C++ - BitVector logic

Question

I have implemented a simple bit vector class. However, I have some problems with understanding, how to push data to it.

In a standard vector, push_back inserts new element et the end. A similar logic can be implemented for single bit.

However, I want to append number with a given precision. For example:

13 => 4bits (1101)
54 => 6bits (11 0110)
522 => 10bits (10 0000 1010)

Starting with a bit vector with bits:

x x x

I can append it from highest bit (left to right), so for eg. 54@6bits I got

x x x 11 0110

or I can append it from lowest bit (right to left), so for eg. 54@6bits I got

x x x 0110 11

For me, the first option seems more logical.

However, when I add aligned numbers 522@16bits I end up with for left to right

x x x 0000 0010 0000 1010

or from right to left

x x x 0101 0000 0100 0000

However, in this case (right to left), when I later wants to read data to memory, they are incorrect because of Endian. How to solve this logic?

I want to be able to append numbers with selected bits precision, and later copy them from memory to variables.

---

Currently, I have solved this as:

template <typename T>
void BitVector::Append(T number, Endian e){
    if (e == BitVector::Endian::Big){
        this->Append(number, sizeof(T));
    }
    else {
        uint8_t tmp[sizeof(T)];
        memcpy(tmp, &number, sizeof(T));

        for (size_t i = 0; i < sizeof(T); i++){
            this->Append(tmp[i], 8);
        }
    }
}

and

void BitVector::Append(uint64_t number, uint32_t bitSize){
    for (long i = long(bitSize - 1); i >= 0; i--){
        this->push_back((number >> i) & 1);
    }
}

Templated Append with Little endian should correspond to setting elements of array.

BitVector bb;

bb.Append<uint16_t>(160, BitVector::Endian::Little);
bb.Append<uint16_t>(39, BitVector::Endian::Little);

uint16_t tmp[2];
tmp[0] = 160;
tmp[1] = 39;

uint8_t res[4];
memcpy(res, tmp, 4); 

res and internal data of bit vector now contains the same data.
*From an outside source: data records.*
| compound | symmetry | system | theory | volume [Å³/atom] |
|---|---|---|---|---|
| Ge3Si3N8 | R3 | +3% uniaxial strain along [0001] | HSE | 10.5 |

LDA run on black P (remark: without LO-TO splitting) finished: highest phonon wavenumber at q = 0 (without LO–TO splitting) = 456 1/cm [measured: highest zone-centre phonon 467 cm⁻¹ (orthorhombic A17 black phosphorus, Raman)]
PBEsol run on Mg4STe3 [Cm], -2% biaxial strain in the (001) plane finished: mean atomic volume = 29.8 Å³ per atom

First-principles data

- SrMg$_{2}$Au (Cmcm): BEEF-vdW density of states within about 0.2 eV of the Fermi energy 0.544 states/eV per atom
- Sr$_{4}$Sn$_{2}$Bi$_{5}$(001) (P2/m), 9.9 Å thick film: DFT-HSE06 density of states within about 0.2 eV of the Fermi energy 0.509 states/eV per atom
- HfPt7 (I4/mmm): vdW-DF3-opt2 density of states within about 0.2 eV of the Fermi energy 0.898 states/eV per atom
- BaNiGe2 (R-3m), (10-10) surface, 11.7 Å film: DFT-r2SCAN density of states within about 0.2 eV of the Fermi energy 0.409 states/eV per atom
1. NbZr2CN2 (P3m1): r2SCAN volume per atom 11.9 A^3/atom
2. YInScN3 (#156): PBEsol volume per atom 12.6 A^3/atom
3. TaVB2 (#187): PBEsol volume per atom 13.1 A^3/atom
4. CSi3 (#115): PET-OMAD-S (machine-learned potential) volume per atom 14.6 A^3/atom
First-principles data

1. SrGeS₂ (Pmc2₁): r²SCAN shifted to the HSE06 gap calculated onset above band gap 0.05 eV, onset of direct absorption at 10 per μm 1.95 eV, direct absorption at 589 nm 15 per μm, efficiency of an ideal solar cell 0.5 μm thick by direct absorption 31.2 %
2. indium tin telluride In₂SnTe₄ (I-4): r²SCAN+rVV10 shifted to the HSE06 gap calculated onset above band gap 0.60 eV, onset of direct absorption at 10 per μm 1.56 eV, direct absorption at 589 nm 14 per μm, efficiency of an ideal solar cell 0.5 μm thick by direct absorption 14.0 %
3. LiCm₂RuO₆ (P2₁/c): r²SCAN shifted to the HSE06 gap calculated onset above band gap 0.12 eV, onset of direct absorption at 10 per μm 2.58 eV, direct absorption at 589 nm 0.00 per μm, efficiency of an ideal solar cell 0.5 μm thick by direct absorption 13.4 %
4. radium gadolinium silver sulfide RaGdAgS₃ (C2/m): r²SCAN+rVV10 shifted to the HSE06 gap calculated onset above band gap 0.55 eV, onset of direct absorption at 10 per μm 3.24 eV, direct absorption at 589 nm 0.012 per μm, efficiency of an ideal solar cell 0.5 μm thick by direct absorption 11.5 %
5. CaMnTi(PO₄)₃ (Cc): r²SCAN+U shifted to the HSE06 gap calculated onset above band gap 0.10 eV, onset of direct absorption at 10 per μm 3.28 eV, direct absorption at 589 nm 0.00 per μm, efficiency of an ideal solar cell 0.5 μm thick by direct absorption 7.3 %
6. TlBiOSe (P4/nmm): r²SCAN shifted to the HSE06 gap + SOC calculated onset above band gap 0.37 eV, onset of direct absorption at 10 per μm 1.88 eV, direct absorption at 589 nm 34 per μm, efficiency of an ideal solar cell 0.5 μm thick by direct absorption 14.5 %
7. AgAuSe (Cmcm): r²SCAN shifted to the HSE06 gap calculated onset above band gap 0.06 eV, onset of direct absorption at 10 per μm 2.61 eV, direct absorption at 589 nm 1.2 per μm, efficiency of an ideal solar cell 0.5 μm thick by direct absorption 22.7 %
8. intermetallic K₃Bi (P6₃cm): r²SCAN+rVV10 shifted to the HSE06 gap calculated onset above band gap 0.09 eV, onset of direct absorption at 10 per μm 1.77 eV, direct absorption at 589 nm 36 per μm, efficiency of an ideal solar cell 0.5 μm thick by direct absorption 15.2 %
9. gold indium plutonium oxide AuIn₂PuO₈ (C2/m): r²SCAN shifted to the HSE06 gap calculated onset above band gap 0.37 eV, onset of direct absorption at 10 per μm 2.94 eV, direct absorption at 589 nm 0.048 per μm, efficiency of an ideal solar cell 0.5 μm thick by direct absorption 13.7 %
10. Nb₃TeI₇ (P3m1): r²SCAN+rVV10 shifted to the HSE06 gap calculated onset above band gap 0.10 eV, onset of direct absorption at 10 per μm 1.74 eV, direct absorption at 589 nm 17 per μm, efficiency of an ideal solar cell 0.5 μm thick by direct absorption 30.5 %
11. Pu₂Br₂Cl₃ (C2/m): r²SCAN+rVV10 shifted to the HSE06 gap calculated onset above band gap 0.01 eV, onset of direct absorption at 10 per μm 0.72 eV, direct absorption at 589 nm 1.3 per μm, efficiency of an ideal solar cell 0.5 μm thick by direct absorption 19.4 %
12. Ag₄Ni₃Sb₂O₁₀ (C2/m): r²SCAN+U shifted to the HSE06 gap calculated onset above band gap 1.38 eV, onset of direct absorption at 10 per μm 4.36 eV, direct absorption at 589 nm 0.00 per μm, efficiency of an ideal solar cell 0.5 μm thick by direct absorption 2.0 %
13. CdAt2 (P-3m1): r²SCAN+rVV10 shifted to the HSE06 gap calculated onset above band gap 0.24 eV, onset of direct absorption at 10 per μm 3.01 eV, direct absorption at 589 nm 0.00 per μm, efficiency of an ideal solar cell 0.5 μm thick by direct absorption 13.0 %
14. zinc aluminum boride ZnAl₂B₂₈ (P1): r²SCAN shifted to the HSE06 gap calculated onset above band gap 0.40 eV, onset of direct absorption at 10 per μm 2.86 eV, direct absorption at 589 nm 5.0 per μm, efficiency of an ideal solar cell 0.5 μm thick by direct absorption 22.7 %
15. calcium magnesium arsenide CaMg₂As₂ (P-3m1): r²SCAN shifted to the HSE06 gap calculated onset above band gap 0.66 eV, onset of direct absorption at 10 per μm 2.99 eV, direct absorption at 589 nm 0.00 per μm, efficiency of an ideal solar cell 0.5 μm thick by direct absorption 8.4 %
16. Na3YSc2Te6 (C2/m): r²SCAN+rVV10 shifted to the HSE06 gap calculated onset above band gap 0.78 eV, onset of direct absorption at 10 per μm 2.46 eV, direct absorption at 589 nm 0.00 per μm, efficiency of an ideal solar cell 0.5 μm thick by direct absorption 9.6 %
17. rubidium mercury bromide Rb₃Hg₂Br₇ (Cmmm): r²SCAN+rVV10 shifted to the HSE06 gap calculated onset above band gap 1.08 eV, onset of direct absorption at 10 per μm 3.65 eV, direct absorption at 589 nm 4.9 per μm, efficiency of an ideal solar cell 0.5 μm thick by direct absorption 7.3 %
18. C₁₄H₆Br₂S₄ (P2₁/c): r²SCAN+rVV10 shifted to the HSE06 gap calculated onset above band gap 0.15 eV, onset of direct absorption at 10 per μm 2.53 eV, direct absorption at 589 nm 0.00 per μm, efficiency of an ideal solar cell 0.5 μm thick by direct absorption 9.7 %
19. indium gallium vanadium oxide In₂GaVO₆ (R3): r²SCAN+U shifted to the HSE06 gap calculated onset above band gap 0.65 eV, onset of direct absorption at 10 per μm 4.78 eV, direct absorption at 589 nm 0.00 per μm, efficiency of an ideal solar cell 0.5 μm thick by direct absorption 3.7 %
20. perovskite MnSnO₃ (Pnma): r²SCAN+U shifted to the HSE06 gap calculated onset above band gap 0.62 eV, onset of direct absorption at 10 per μm 4.56 eV, direct absorption at 589 nm 0.00 per μm, efficiency of an ideal solar cell 0.5 μm thick by direct absorption 3.5 %
21. CuCo₂FeCr₈S₁₆ (R3m): r²SCAN shifted to the HSE06 gap calculated onset above band gap 0.30 eV, onset of direct absorption at 10 per μm 1.43 eV, direct absorption at 589 nm 36 per μm, efficiency of an ideal solar cell 0.5 μm thick by direct absorption 24.3 %
22. PoCl₆F₂ (P-1): r²SCAN shifted to the HSE06 gap + SOC calculated onset above band gap 0.37 eV, onset of direct absorption at 10 per μm 2.55 eV, direct absorption at 589 nm 3.1 per μm, efficiency of an ideal solar cell 0.5 μm thick by direct absorption 24.2 %
23. YbMnO3 (P63cm): r²SCAN+U shifted to the HSE06 gap calculated onset above band gap 0.04 eV, onset of direct absorption at 10 per μm 3.17 eV, direct absorption at 589 nm 0.00 per μm, efficiency of an ideal solar cell 0.5 μm thick by direct absorption 9.5 %
24. Sr₃GeO (Imma): r²SCAN+rVV10 shifted to the HSE06 gap calculated onset above band gap 0.06 eV, onset of direct absorption at 10 per μm 1.30 eV, direct absorption at 589 nm 26 per μm, efficiency of an ideal solar cell 0.5 μm thick by direct absorption 17.9 %
25. Sr2MnHfS5 (Cmc21): r²SCAN shifted to the HSE06 gap calculated onset above band gap 0.44 eV, onset of direct absorption at 10 per μm 3.15 eV, direct absorption at 589 nm 0.42 per μm, efficiency of an ideal solar cell 0.5 μm thick by direct absorption 12.5 %
26. Ag₂HgI₃Br (Cm): r²SCAN+rVV10 shifted to the HSE06 gap calculated onset above band gap 0.04 eV, onset of direct absorption at 10 per μm 2.96 eV, direct absorption at 589 nm 0.61 per μm, efficiency of an ideal solar cell 0.5 μm thick by direct absorption 19.6 %
27. francium gold sulfide Fr₃AuS₂ (R-3c): r²SCAN+rVV10 shifted to the HSE06 gap calculated onset above band gap 0.69 eV, onset of direct absorption at 10 per μm 3.82 eV, direct absorption at 589 nm 0.00 per μm, efficiency of an ideal solar cell 0.5 μm thick by direct absorption 2.3 %
28. cesium arsenide Cs₃As (P6₃cm): r²SCAN+rVV10 shifted to the HSE06 gap calculated onset above band gap 0.57 eV, onset of direct absorption at 10 per μm 1.59 eV, direct absorption at 589 nm 19 per μm, efficiency of an ideal solar cell 0.5 μm thick by direct absorption 16.0 %
29. francium americium fluoride Fr₃AmF₈ (I4/mmm): r²SCAN shifted to the HSE06 gap calculated onset above band gap 0.63 eV, onset of direct absorption at 10 per μm 3.28 eV, direct absorption at 589 nm 0.00 per μm, efficiency of an ideal solar cell 0.5 μm thick by direct absorption 4.3 %
30. lithium magnesium uranium sulfide Li₂Mg₂US₆ (C2/m): r²SCAN shifted to the HSE06 gap calculated onset above band gap 0.42 eV, onset of direct absorption at 10 per μm 2.89 eV, direct absorption at 589 nm 0.00 per μm, efficiency of an ideal solar cell 0.5 μm thick by direct absorption 10.3 %
31. Li8Bi2PdO10 (C2/m): r²SCAN shifted to the HSE06 gap calculated onset above band gap 0.49 eV, onset of direct absorption at 10 per μm 3.67 eV, direct absorption at 589 nm 0.00 per μm, efficiency of an ideal solar cell 0.5 μm thick by direct absorption 4.4 %
32. In₂SBr (C2/m): r²SCAN+rVV10 shifted to the HSE06 gap calculated onset above band gap 0.15 eV, onset of direct absorption at 10 per μm 2.64 eV, direct absorption at 589 nm 4.4 per μm, efficiency of an ideal solar cell 0.5 μm thick by direct absorption 21.6 %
compound & space group & system & experiment & theory & result \\
\hline
HfZrN$_2$ & I4$_1$/amd & (001) face, 6.8-Å-thick slab & - & r2SCAN & DOS near E$_F$ (about ±0.2 eV) 0.349 states/eV per atom \\
Mg$_2$ZnO$_3$ & - & film, in (10$\bar{1}$0) orientation,, thickness ≈ 10 Å, indexed as {211} in the underlying cubic cell, Ca substituted for the outermost Mg & - & PBEsol & ionization energy 2.9 eV \\
alpha-cristobalite SiO2 & P41212 & (001) surface, 8.8 Å film & SiO2 (phase not stated): electron affinity = 0.9 eV & PBE+D3 & electron affinity (EA) 3.8 eV \\
GaAl$_4$Sb$_5$ & R3m & (11$\bar{2}$0) face, 6.6-Å-thick slab & - & PET-MAD-S 1.6+D3(BJ) (machine-learned potential) & surface energy γ 0.8 J/m² \\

Calculated properties

1. InSc2YN4 (P4/mmm, tetragonal): PBE a-axis length 3.316 Å, c 9.290 Å, ρ 5.683 g/cm^3, average nearest-neighbor distance 2.290 Å
2. LuVGe4 (F222): SevenNet-0 (machine-learned potential) min. optical phonon freq. at Γ (imag. as negative) 53.50 cm⁻¹
3. BaSrMn2O5 (Pmc21), spins ferromagnetic: PBE (remark: doubtful: the gap is so narrow that the bands may be crossed or inverted) theoretical electronic band gap 0.0 eV
4. VMgK2F7 (Imma, orthorhombic): PBE+U ΔHf -3.4 eV/atom
5. Pb3HgMgTe5 (R3m), at 6 GPa: PBE volume change -10.69 %
6. TiMoCoAl5 (P4/mmm), +1% uniaxial strain along [100]: r2SCAN density of states within about 0.2 eV of the Fermi energy 0.614 states/eV per atom
7. ordered Ga0.5Al0.5N (Cm, monoclinic), Cm configuration, 50% heteroatomic pairs: PBEsol ΔHf -1.1 eV/atom
8. GeSi2 (P-3m1, trigonal), (0001) plane strained biaxially by -1.2%: HSE06 theoretical electronic band gap 0.9 eV
9. AlCu3Pd3Fe (P-4m2, tetragonal): r2SCAN+rVV10 density of states within about 0.2 eV of the Fermi energy 0.524 states/eV per atom, spin polarization ratio near the Fermi energy -55.51 %, largest atomic spin magnetic moment 3.359 Bohr magnetons
10. Ruddlesden-Popper Sr2TiO4 (I4/mmm), +1.5% biaxial strain in the (100) plane: PBEsol mean atomic volume 14 Å3/atom [experimental value: unstrained Sr2TiO4 (I4/mmm): volume = 13.58 Å³/atom (diffraction)]
11. ordered AlP0.8As0.2 (I-4m2, tetragonal): WC directionally averaged hole effective mass (harmonic mean) 0.336 m_0
12. TaSiCSn (Pmm2, orthorhombic), under 10 GPa: PBE density of states within about 0.2 eV of the Fermi energy 0.486 states/eV per atom
13. NbIr2RuO8 (Cmm2, orthorhombic): vdW-DF-cx magnetic moment 0.0 μB per atom
14. ordered Ge0.125Sn0.875 (P-43m, cubic), ε_[110] = +0.8%, uniaxial: SCAN mean atomic volume 34 Å3/atom
15. TiAgGa2 (Fm-3m): AM05 magnetic moment 0.1 μB per atom
16. InGaSe2 (R3m): LDA K0 30 GPa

Computed values

## HfCrN2 [P-3m1]
PET-OMat-S (machine-learned potential) results
shear modulus (Hill average): 122.8 GPa
Young's modulus (Hill average): 311.3 GPa
elastic constant C11: 371.1 GPa
elastic constant C12: 94.81 GPa
elastic constant C13: 159.4 GPa
elastic constant C33: 474.2 GPa

## Ga3AlP2SbAs [Pm], (2+2) SL
PET-OMat-S (machine-learned potential) results
shear modulus (Hill average): 38.18 GPa
Young's modulus (Hill average): 94.93 GPa
Poisson's ratio (Hill average): 0.243
Vickers hardness (empirical estimate): 5.766 GPa
longitudinal speed of sound in a polycrystal: 5.096 km/s
transverse speed of sound in a polycrystal: 2.969 km/s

However, I am not sure if this is the most readable way.

Answer 1

There is no correct answer here. Your memcpy() code reinterprets bit patterns using the machine's endianess, and exercises undefined behaviour. For your bit vector, you can decide whether you enforce a specific endianess, or whether you stick the machine default. Neither approach is correct, this just depends on how you want to use the bit vector.

In general, the concept of extending a bit vector with an integer seems kind of questionable. It is also extremely weird that you want to ignore unset more-significant bits (like your example indicates, although your Append() implementation doesn't do this).

If you're implementing the bit vector out of necessity rather than interest, investigate whether std::vector<bool> wouldn't satisfy your requirements. It is specified in such a way that it can be implemented as a bit vector.

Answer 2

You are implementing an array of bits. Bit positions are numbered from 0 upwards. There is no endianess involved at all.

Now you have decide what bits you want to be set if you add say the number 4 as a 3 bit number. If your vector already contains 79 bits, then you add bits number 79, 80 and 81. It would make most sense if you add bit 0, 1 and 2 of the number 4 (0, 0 and 1) in that order.

I’d recommend you implement everything using 64 bit unsigned integers as backing store, and using shift operations to put everything in the right place.

One mistake you made in your drawing: you drew the bits in your array from left to right, as we usually do, but the bits in your numbers from right to left. That’s probably the source of s lot of confusion.